How the paint math works
Wall area is the room's perimeter times the wall height: 2 × (length + width) × height. From that you subtract the openings you won't paint — the standard estimating allowances are 21 sq ft per door and 15 sq ft per window — then multiply by the number of coats, because a second coat is a second full pass over every square foot. Divide by coverage (350 sq ft per gallon is the standard planning figure) and round up to the nearest quart, since that's the smallest can worth buying.
The formula
gallons = area ÷ 350, rounded up to the next quart
L, W, and H are in feet. The ceiling, if you're painting it, adds the floor area (L × W) per coat — though note that ceilings are usually done in flat ceiling paint, so treat that as a separate can, not extra wall color.
Worked example
A 12 × 15 ft bedroom with 8 ft walls, 2 doors, and 2 windows: walls are 2 × (12 + 15) × 8 = 432 sq ft, minus 42 (doors) and 30 (windows) = 360 sq ft per coat.
Two coats makes 720 sq ft of painting. At 350 sq ft per gallon that's 720 ÷ 350 = 2.06 gallons — rounded up to the next quart, buy 2 gallons + 1 quart. (Since a quart often costs nearly half a gallon's price, many painters just buy 3 gallons and keep the extra for touch-ups.)
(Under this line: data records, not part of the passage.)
| formula | symmetry | method | result |
|---|---|---|---|
| MgIn2S4 | #227 | r2SCAN with spin–orbit coupling | valence-band spin splitting Δ_v 0.00 meV; spin-splitting coefficient α_VB 0.00 eV Å; conduction-band split-off energy 0.009 eV; conduction band spin-splitting energy 0.00 meV; spin-splitting parameter α of the conduction band 0.00 eV Å |
| ScZrAsP | #123 | DFT-r2SCAN | enthalpy of formation -1.54 eV/atom |
| K2CaCu6O2(AsO4)4 | C2 | r2SCAN+U | electron occupation of the 3p subshell per potassium atom 6.0; occupied K 3p band centre relative to the VBM -12.36 eV; electron occupation of the 3d subshell per copper atom 9.2; occupied Cu 3d band centre relative to the VBM -3.57 eV; electron occupation of the 4s subshell per arsenic atom 0.5; occupied As 4s band centre relative to the VBM -9.18 eV |
| CoRhIr2 | #139 | DFT-r2SCAN | density of states at the Fermi level 0.68 per eV per atom |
Simulation summary

formula; symmetry; case; method; remark; result; measured
Lu2Mg3O6; Fddd; ion: Cu, by: interstitial, directions: 1; r2SCAN (on a learned potential's structures, which DFT didn't relax again where its forces were small, with any size correction from that potential's own relaxations); -; E_m (Cu_i, lowest-barrier path) 4.06 eV; -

Why two coats, and why coverage is a range
Two coats is the default for a reason: a single coat almost never hides evenly. The old color ghosts through, roller overlap shows as stripes in raking light, and future touch-ups "flash" against single-coat walls. The 350 sq ft/gallon figure is honest but slippery — rough texture, bare drywall, and porous surfaces drink paint and can pull real coverage down toward 250, while smooth previously-painted walls stretch past 400. And when you buy, err slightly high on purpose: paint colors are mixed per batch, and a can tinted next month may not match today's walls exactly. The leftover quart from the original batch is the only touch-up paint that's guaranteed to match.